Having worked on two DS9 episodes one of which ‘Little Green Men’ has become a firm fan favourite, would you say that a movie of DS9 or perhaps a movie comprising of characters from all 24th century trek shows would work, and , if you were to be writing it , where do you think you would start . Which characters from other Trek shows would you as the writer want to pair off?
“Very difficult, very difficult to answer. Too many characters might prove to be too overwhelming to the average viewer. With too many players, the viewer might get confused or just decide not to watch it all together. But again, give the fans a good story and it wouldn’t matter if you have two or ten major characters.”
What projects do you currently have in the works, and how has life been for you after your DS9 experience?
“I have written my first article for the Star Trek Communicator magazine (although I am listed as Gary Trevino, not Jack Trevino – an oversight that the editor assures me he will correct in the next issue) . The article can be found in issue #154, with Brent Spiner on the cover. It’s entitled, “Futures Past” and it covers a fan-based effort called Star Trek: New Voyages.
“The producer’s mission is to bring all new adventures involving Captain Kirk & crew to the screen, or in this case, your computer screen. I suppose their mission began back in 1969, when to the dismay of its legions of fans, Star Trek’s five year mission was prematurely cut short.
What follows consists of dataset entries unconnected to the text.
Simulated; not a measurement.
{"material": "Ga in Pd at 650 K", "family": "solutes at the grain boundaries of liners, plugs and other chip metals", "design": {"metal": "Pd", "solute": "Ga", "kelvin": 650}, "subject": "A solute's segregation to high-angle grain boundaries of a metal", "method": "The DFT code: r²SCAN with PAW at 420 eV and Gaussian smearing of 0.2 eV, extrapolated to none, with spin where the host is Co, and a starting spin on solutes that may keep one. One solute lies in a crystal of 96 to 128 atoms, or at one of three high-angle boundaries in a periodic bicrystal of 80 to 112. The learned potential PET-OMat (or PET-MAD, for Ti, and for O and F in Co, Mo and W) picks up to four sites at each, and DFT relaxes them. The boundaries' widths, the harmonic vibrations and the thermal expansion come from such a potential. White and Coghlan's isotherm combines the sites. Each energy is corrected, from DFT's stress, for the strain that the cell would release if the grain could swell or the boundary widen. The boundary's stiffness is the potential's.", "check_against_measurements": {"summary": "No usable free energy of one solute was found measured in any of these metals, so the checks are on others. On fourteen pairs in Cu, Ni, Al, Pt and Nb, the change between two solutes was 0.28 eV off, against 0.46 for predicting no change, and on ten in Fe it was 0.55 against 0.35, mostly since P and S were 1.1 and 0.7 eV too strong, with nearly every large change in the right direction. The measured values were about 0.6 of ours, so the error grows with the strength. Four pairs in hcp metals were checked, which is too few for a verdict. Ca and Y in Mg (−0.37 and −0.25 eV) were near the −0.32 and −0.27 that we derived from single boundaries' profiles (Mouhib 2024, whose own value from the peak is about −0.16, and Robson 2016). Co and Cr in Zr were too strong by 1.2 and 0.5 eV, against tracer diffusion's −0.07 and 0 (Corvalán Moya 2007), and the cause is unchecked. In an as-grown Ru film, which needn't be at equilibrium, one impurity that segregates in our calculation wasn't enriched at the boundaries (Wang and co-workers). Nothing checks the deepest site or the added volume, and the clean boundaries' energies, which the reports print, failed a check against hot metals, by threefold in W and Mo.", "properties": {"free energy of segregation to the boundaries": {"bar": "unchecked", "least_change_taken_as_resolved": "0.7 eV"}}, "failed": {"a clean boundary's energy": "an error in a change of 0.60 in the logarithm, against a bar of 0.30 and 0.50 for predicting no change"}}, "limits": "Three ordered boundaries stand for a polycrystal's. The sites fill independently, so solutes neither attract nor repel one another, beyond their own images 5 to 10 Å away. Whether the solute would dissolve or precipitate isn't tested. A site is set aside if the boundary rebuilds around it and stays so without the solute. In the small cell one grain can slide about 1 Å towards a solute. Such sites are kept, and their number is rough. A solute with no preference comes out near −0.05 eV, since the sites that are counted can make several monolayers. The boundaries in Ti, hcp Co and Au include twins or other boundaries of low energy, since some that are more general rebuild in the potential. r²SCAN in the DFT code gives hcp Co a fault of −75 mJ/m², against a measured 27 (Korner 1983), and magnetises Pd, which is held nonmagnetic here. The causes are 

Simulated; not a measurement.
{"material": "AuPb₃ on β-Ga₂O₃(100)", "family": "contacts to zinc oxide and gallium oxide", "design": {"semiconductor": "beta-Ga2O3", "face": "(100)", "contact": "AuPb3"}, "name": "AuPb₃ on β-Ga₂O₃(100)", "semiconductor": "beta-Ga2O3", "semiconductor_face": "(100)", "contact": "AuPb3", "contact_structure": "relaxed from COD 1510273", "contact_space_group": "I-42m", "spin": "none, so any magnetic order is left out", "terminating_element": null, "segregated_element": null, "method": "Periodic cells of alternating semiconductor and contact, each with two interfaces and its own orientation of the contact, which takes the strain. The learned potential PET-MAD chose each cell's endings and arrangement. The DFT code then relaxed all but the semiconductor's middle in r²SCAN (PAW, 480 eV). A barrier joins r²SCAN's Fermi level to the bulk's HSE06 band edges through the electrostatic potential in that middle. It and the interface energy are means of the cell's two interfaces. The interface energy is against the bulk semiconductor and the strained contact, whose strain energy is the learned potential's, at the chemical potentials given, which are in the middle of any range that is left free, and against the pure element for any added atoms. That with no reservoir has each cell at the potentials that favour it least, of those that the two crystals allow. A relaxation has settled once its forces are under 0.12 eV/Å and the next step promises under 0.03 eV, or once they are under 0.35 eV/Å and two steps have gained under 0.03 eV.", "check_against_measurements": {"summary": "This method failed its comparison with measurements on such contacts. Against published electron barriers of 28 contacts on ZnO and β-Ga₂O₃, it was 0.57 eV off (root mean square), and 0.28 eV too low on average. The difference between two contacts was 0.75 eV off, which is worse than the 0.25 eV of predicting none, as it makes barriers vary with the metal far more than measured ones do. Compounds and interface energies are unchecked. That comparison came before the search was made to favour stoichiometric faces, and a rerun of most of its cases was still worse than predicting none. The calculated gaps of ZnO and β-Ga₂O₃ are only 2.50 and 4.19 eV, against a measured 3.35 (as quoted in Allen's thesis, University of Canterbury, 2008) and 4.88 (as quoted by Mock et al., Physical Review B 96, 245205, 2017), so hole barriers are probably too low. So these values are this method's, and aren't known to be a real contact's.", "properties": {}}, "notes": ["every interface is clean and at 0 K; the search lets the outer 3 to 4 Å of each crystal mix, which for a reactive metal can take up most or all of the contact, as that may be only 11 Å thick", "the search is short and can miss the lowest arrangement, and the barriers have no image lowering or band bending", "the k-mesh is shifted to leave out the zone's centre, so states at a band's very edge aren't sampled; a negative barrier means that the Fermi level lies in the band, and its size is rough", "in choosing the cells, any more or less O than a stoichiometric face has was priced at whichever end of the semiconductor's range of chemical potentials favours it least"], "caution": "Some of these results are doubtful; see the notes after them.", "electron_barrier_eV": 0.36, "hole_barrier_eV": 3.82, "hse06_band_gap_eV": 4.19, "interface_energy_J_per_m2": 1.04, "interface_energy_with_no_reservoir_J_per_m2": 1.06, "values_are": "means over the cells", "cells_without_a_result": 0, "barrier_standard_error_eV": 0.19, "barrier_standard_error_is": "from the 0.27 eV by which such a contact's cells usually scatter", "chemical_potentials_against_the_elements_eV": {"Ga": -2.61, "O": -1.74, "Au": -0.13, "Pb": -0.04}, "cells": [{"contact_face": "(100)", "contact_strains_percent": [0.2, -2.9], "area_angstrom2": 70.6, "formula": "Au10Ga64O96Pb34", "electron_barrier_eV": 0.4, "hole_barrier_eV": 3.79, "interface_energy_J_per_m2": 1.01, "k_mesh": [6, 2, 1], "largest_force_eV_per_angstrom": 0.07, "relaxation_settled": true, "thickest_mixed_layer_angstrom": 0.0, "contact_atoms": 44, "contact_atoms_over_3.6_angstrom_from_the_semiconductors": 36, "structure_from_the_learned_potential": {"lattice_angstrom": [[0.0, 5.808, 0.0], [-12.153, 0.0, 0.0], [4.334, -3.268, 43.26]], "species": ["Pb", "Au", "Pb", "Au", "Pb", "Pb", "Pb", "Pb", "Pb", "O", "O", "O", "O", "O", "O", "O", "O", "Ga", "Ga", "Ga", "Ga", "Ga", "Ga", "Ga", "Ga", "O", "O", "O", "O", "O", "O", "O", "O", "Ga", "Ga", "Ga", "Ga", "Ga", "Ga", "Ga", "Ga", "O", "O", "O", "O", "O", "O", "O", "O", "O", "O", "O", "O", "O", "O", "O", "O", "Ga", "Ga", "Ga", "Ga", "Ga", "Ga", "Ga", "Ga", "O", "O", "O", "O", "O", "O", "O", "O", "Ga", "Ga", "Ga", "Ga", "Ga", "Ga", "Ga", 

{"series": "On chlorinated monoclinic HfO₂(-111), with 9.2 Cl per nm², one Hf atom takes one C₂H₅ after another", "what_changes": "their number", "about": "These values are gathered from the members' own records, and the series may have further members that aren't given here. A pair of members is compared in the methods that have both. The methods disagree on it if two put it in opposite orders, each by more than any stated margin, and it's otherwise too close to tell if one is within that margin. Signs are counted likewise. A percentage is null where the mean size is within the margin. Agreement between methods doesn't show that they're right.", "quantities": [{"quantity": "the energy to take up the last ligand from its acid, in eV", "methods_and_checks": ["A model of a step in thermal atomic layer etching. Materials and reagents are varied systematically, so this pair needn't be a known or workable etch. Each value is the energy of its equation's right side less the left, so a large positive one is a very unfavourable step. What isn't in square brackets is a gas. Each gas is the one written molecule, though some would condense or form dimers, as those of Al and Ga do strongly. Plane-wave PAW DFT, with no zero-point terms. Learned potentials proposed the structures, r²SCAN+rVV10 converged them, and any other method is a single point on those. RPBE has no dispersion term, so can put a state that dispersion binds, as it does a large adsorbed molecule, far too high. This sort missed our check against the temperatures at which chlorosilanes and TiCl₄ begin to etch fluoride powders, which tests only an order. Over 17 cases, the energy of an atom's whole removal from one flat face in r²SCAN+rVV10 put 28 of 38 like pairs (74%) in the measured order, where the mark was 75% and chance gives 50%. Those cases rest on seven slabs, and no other ligand or sort of surface was tested. With two or more ligands on the atom, one search alone can miss a far lower form. On matching slabs of Hf and Zr compounds, its summed uptakes agreed within about 0.2 eV for one ligand, but with more they differed by 0.6 to 1.5 eV in 10 of 38 pairs. With a deeper search on both, 10 of 64 pairs still differed by 0.5 to 3.0 eV."], "members": [{"member": "1", "note": "[surface] + C₂H₆ → [Hf with 1 C₂H₅] + HCl. With 1 C₂H₅, 2 of the surface's own O have changed site. That state's energy includes this, on which the methods can differ much. With 1 C₂H₅, the Hf atom has moved 3.2 Å from its site, and is already partly removed. With no ligand, this Hf can also come out onto the surface as HfCl₄, while O and Cl change sites, at no cost in r²SCAN+rVV10 (-0.04 eV). A first uptake in which it has moved includes that, and the other methods, which didn't calculate that bare form, probably differ mostly over it. Its own record lists a doubt.", "r²SCAN+rVV10": 1.98, "HSE06-D3(BJ)": 2.04, "rev-vdW-DF2": 1.59, "RPBE": 0.29, "ωB97M-V": 1.96}, {"member": "2", "note": "[Hf with 1 C₂H₅] + C₂H₆ → [Hf with 2 C₂H₅] + HCl. With 1 C₂H₅, 2 of the surface's own O have changed site. That state's energy includes this, on which the methods can differ much. With 1 C₂H₅, the Hf atom has moved 3.2 Å from its site, and is already partly removed. With 2 C₂H₅, a form with a ligand on a neighbouring atom may lie lower. With 2 C₂H₅, 2 of the surface's own O have changed site. That state's energy includes this, on which the methods can differ much. With 2 C₂H₅, the Hf atom has moved 3.1 Å from its site, and is already partly removed. With no ligand, this Hf can also come out onto the surface as HfCl₄, while O and Cl change sites, at no cost in r²SCAN+rVV10 (-0.04 eV). A first uptake in which it has moved includes that, and the other methods, which didn't calculate that bare form, probably differ mostly over it. Its own record lists a doubt.", "r²SCAN+rVV10": 2.15, "HSE06-D3(BJ)": 2.09, "rev-vdW-DF2": 2.09, "RPBE": 2.11, "ωB97M-V": 2.13}, {"member": "3", "note": "[Hf with 2 C₂H₅] + C₂H₆ → [Hf with 3 C₂H₅] + HCl. With 2 C₂H₅, a form with a ligand on a neighbouring atom may lie lower. With 2 C₂H₅, 2 of the surface's own O have changed site. That state's energy includes this, on which the methods can differ much. With 2 C₂H₅, the Hf atom has moved 3.1 Å from its site, and is already partly removed. With 3 C₂H₅, a form with a ligand on a neighbouring atom may lie lower. With 3 C₂H₅, 2 of the surface's own O have changed site. That state's energy includes this, on which the methods can differ much. With 3 C₂H₅, the Hf atom has moved 5.4 Å from its site, and is already partly removed. With no ligand, this Hf can also come out onto the surface as HfCl₄, while O and Cl change sites, at no cost in r²SCAN+rVV10 (-0.04 eV). A first uptake in which it has moved includes that, and the other methods, which didn't calculate that bare form, probably differ mostly over it. Its own record lists a doubt.", "r²SCAN+rVV10": 2.64, "HSE06-D3(BJ)": 2.68, "rev-vdW-DF2": 2.45, "RPBE": 2.46, "ωB97M-V": 2.57}, {"member": "4", "note": "[Hf with 3 C₂H₅] + C₂H₆ → [Hf with 4 C₂H₅] + HCl. With 3 C₂H₅, a form with a ligand on a neighbouring atom may lie lower. With 3 C₂H₅, 2 of the surface's own O have changed site. That state's energy includes this, on which the methods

In its last episode, “Turnabout Intruder,” Captain Kirk walks off saying these cryptic words, “If only…..if only.”
Since that night, many fans of the original series have expanded upon that question, “If only… if only the five year mission would have continued, what fantastic adventures might we have seen?”
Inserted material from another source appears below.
it's rough. In r²SCAN+rVV10 that rate is 10^3.8 s⁻¹. Even unreacted, the molecule stays bound for over a second. The bound molecule comes within 2.7 Å of its periodic image, so its energy includes that contact. The bound molecule has a bond far longer than in the gas (Mo–C, by 57%), so it's only loosely called whole. Its binding, and the barriers that count from it, are those of a molecule that has already opened or partly come apart.", "r²SCAN+rVV10": 0.95, "rev-vdW-DF2": 0.93, "optB88-vdW": 0.93}, {"member": "bare Ru(0001)", "note": "Mo(PhEt)₂ → C₁₆H₁₉Mo* + H*, by C–H scission. In r²SCAN+rVV10 that rate is 10^4.1 s⁻¹. Even unreacted, the molecule stays bound for over a second. The bound molecule comes within 2.2 Å of its periodic image, so its energy includes that contact. The bound molecule has a bond far longer than in the gas (Mo–C, by 79%), so it's only loosely called whole. Its binding, and the barriers that count from it, are those of a molecule that has already opened or partly come apart.", "r²SCAN+rVV10": 0.93, "rev-vdW-DF2": 0.93, "optB88-vdW": 0.93}, {"member": "bare TiN(100)", "note": "Mo(PhEt)₂ → C₁₆H₁₉Mo* + H*, by C–H scission, on the face's metal atoms. In r²SCAN+rVV10 that rate is 10^-0.3 s⁻¹. By r²SCAN+rVV10 at 250 °C its H could return within a second, so its rate holds only if that H is carried off.", "r²SCAN+rVV10": 1.38, "rev-vdW-DF2": 1.64, "optB88-vdW": 1.34}, {"member": "bare W(110)", "note": "Mo(PhEt)₂ → C₁₆H₁₉Mo* + H*, by C–H scission. In r²SCAN+rVV10 that rate is 10^4.1 s⁻¹. By r²SCAN+rVV10 at 250 °C its H could return within a second, so its rate holds only if that H is carried off.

“Questions like these had been bouncing around in the minds of producers James Cawley and Jack Marshall when they finally decided to end the speculation and bring New Voyages to the screen. They have two episodes already produced, “Come What May,” and, “In Harm’s Way.” I have the distinct honour to be co-writing the third episode, along with another Star Trek writer, Mr. Ethan Calk (DS9′s Visionary & Children of Time). I hope everyone will pick up a copy of the Communicator, read the article, then go to their website. It can be found at www.newvoyages.com . The effort is non-profit and all of us involved volunteer our services – all for the love of Trek – and that’s a pretty good reason, don’t you think?
“Co-writing the DS9 stories has given me the opportunity to meet so many wonderful and gifted people in the world of Trek. I consider all the people associated with New Voyages to be in the same category as those in the television and movie industry and, in case you couldn’t tell, I am extremely excited to be part of this historic series.
“It is my understanding that New Voyages will have a table at this year’s Grand Slam Convention in Pasadena, California on March 11 – 13, 2005. If you are able to attend, please look for us as I’m sure Jack Marshall and James Cawley want to meet as many fans as possible and introduce you to their exciting series.
Thanks for allowing me the opportunity to answer these fascinating questions.”
Sci Fi Pulse would like to thank Jack Trevino for taking time out of his busy schedule to answer my questions.